So the last couple of Kernel iterations have seen a recurrence of the hard-freezing issues on the 12th Gen 1240P model on Arch Linux. I have tired disabling GUC, PSR, without any major success. The Linux-Clear kernel seems the most stable but it will still freeze any time that the GPU comes under load.
I have tried the mainline kernel, the default kernel and the Linux-Clear Kernel and at the moment all appear to be having this issue with the freezes. I have even had to come back to this topic post several times due to freezing mid-type.
I am using linux-clear 6.1.1 on Arch linux and I did notice some freezes when coming back up from sleep.
More recent version of linux-clear like 6.1.7 and 6.1.10 seems to have a regression on the i915 driver that makes it impossible for me to change the backlight intensity, but maybe that is just because of my config.
Just though to leave it up here in case it might be of some help.
I did notice a comment here about there seeming to be issues with the i915 driver related to the fix to the temporary hangs that were present in earlier kernel versions. The question is I wonder whether it is tied to MESA or to the kernel and if so finding when the regression occurred.
All I can say, the last two/three weeks have rendered my laptop almost useless and that has been deeply problematic.
I am using no mitigations and have not had a hard freeze since December 26th. Before that it was weekly. Keep updating and stay as current as possible. I am on Fedora 37 Gnome i7-1260p defualt Wayland.
I have tried using psr=0, I have tried enable_dc=0 I have tried fiddling with fbc and fastboot and nothing seems to work.
My personal feeling is that there is either a regression in the intel driver or in mesa. Like nadb, I had a period without any errors, but given that I am on Arch, I am always that much closer to the sun. I am likely seeing issues eventuate much more rapidly than others are.
Having looked through the commit logs of the kernel, I am pretty sure that something changed within either linux_frameware or mesa. The last 2/3 mesa updates have proven to be the most problematic, making the hard freezes occur more rapidly. But of course it is an absolute nightmare to try and revert a mesa update without it breaking xorg or wayland.
Except Fedora updates almost as, and in some cases quicker than Arch. It ain’t quite as bleeding edge as it once was. Most distros also don’t roll a pure mainline kernel either, so something backed into the Arch kernels may also be causing it, or something not baked in . Also there are more items in play than just the kernel and drivers. I think the desktop environments compositor is to blame as well in some instances and some actual application level issues at least on Wayland. Especially if the application uses hardware acceleration and something is wrong with the config. Also for reference I am on kernel 6.1.10.

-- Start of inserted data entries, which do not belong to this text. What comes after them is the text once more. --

- Cs2Zn(H2O)6(SO4)2: unit cell (experimental) a = 9.314 Å, b = 12.817 Å, c = 6.369 Å
- Sr(Fe0.5U0.5)O3 (Fm-3m, (NH4)3FeF6 type): unit cell (experimental) a = 8.11 Å
- FeSi2 (P4/mmm, tetragonal): unit cell (experimental) a = 2.684 Å, c = 5.128 Å
- SiC (84R): unit cell (experimental) a = 3.079 Å, c = 211.543 Å
- MoSe2 (R3m, 3R): unit cell (experimental) c = 19.392 Å
- Rb2Ti(O2)Cl4(H2O) (orthorhombic): unit cell (experimental) a = 14.32 Å, b = 13.74 Å, c = 10.053 Å
- AuSb2 (Pa-3, aurostibite): unit cell (experimental) a = 6.646 Å
- MgNiZn (Fd-3m, C15 (Cu2Mg type)): unit cell (experimental) a = 6.96 Å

So. I am finding this on 6.1.11, 6.2rc8, Linux-Clear, and the Arch LTS Kernel. This is why I am pretty sure that the issue is not Kernel based at this point. There are just too many different points of testing I have used for it to be happening. I have deliberately used Linux-Clear and Mainline as control elements to see if it was something limited to the Arch Kernel.
My mesa version is 22.3.4-1. I tried reverting to an earlier mesa version, but ended up breaking the links between mesa and X11 and Wayland. That said, while in this broken state I had 0 hangs…
I am having issues on both! I am using both i3 and Sway. I wonder if I should try and remove all the options in my /etc/modprobe.d/i915.config and rebuild the UKIs.
@Anachron there is quite literally nothing in the logs. The last entries I am seeing are the things x86/split lock detection warnings from Steam.
These errors seem to become unrecoverable, especially when I am using a higher cpu frequency. About the only reliable way I have found to reduce their frequency has been to run the computer with limited frequencies in the powersaving governor.
Okay, now this is interesting. For the sake of troubleshooting, did this occur when connected to the module with a display or just simply having the module installed?
I have done further refining, removed a bunch of applications that reset the screen, stopped things that are running in XWayland and have seemed to get a major increase in stability.
So I found that running steam seems to be a pretty big risk factor all things considered. X-Wayland applications themselves also seem to like to cause issues, but not sure which ones yet. Running all my applications that I can in wayland mode seems to have been the best way to be stable.
So my laptop had frozen while I wrote this. It was running steam, but 35 seconds before it froze the clight daemon had reported a compositor error. So I uninstalled that to see if that may help things.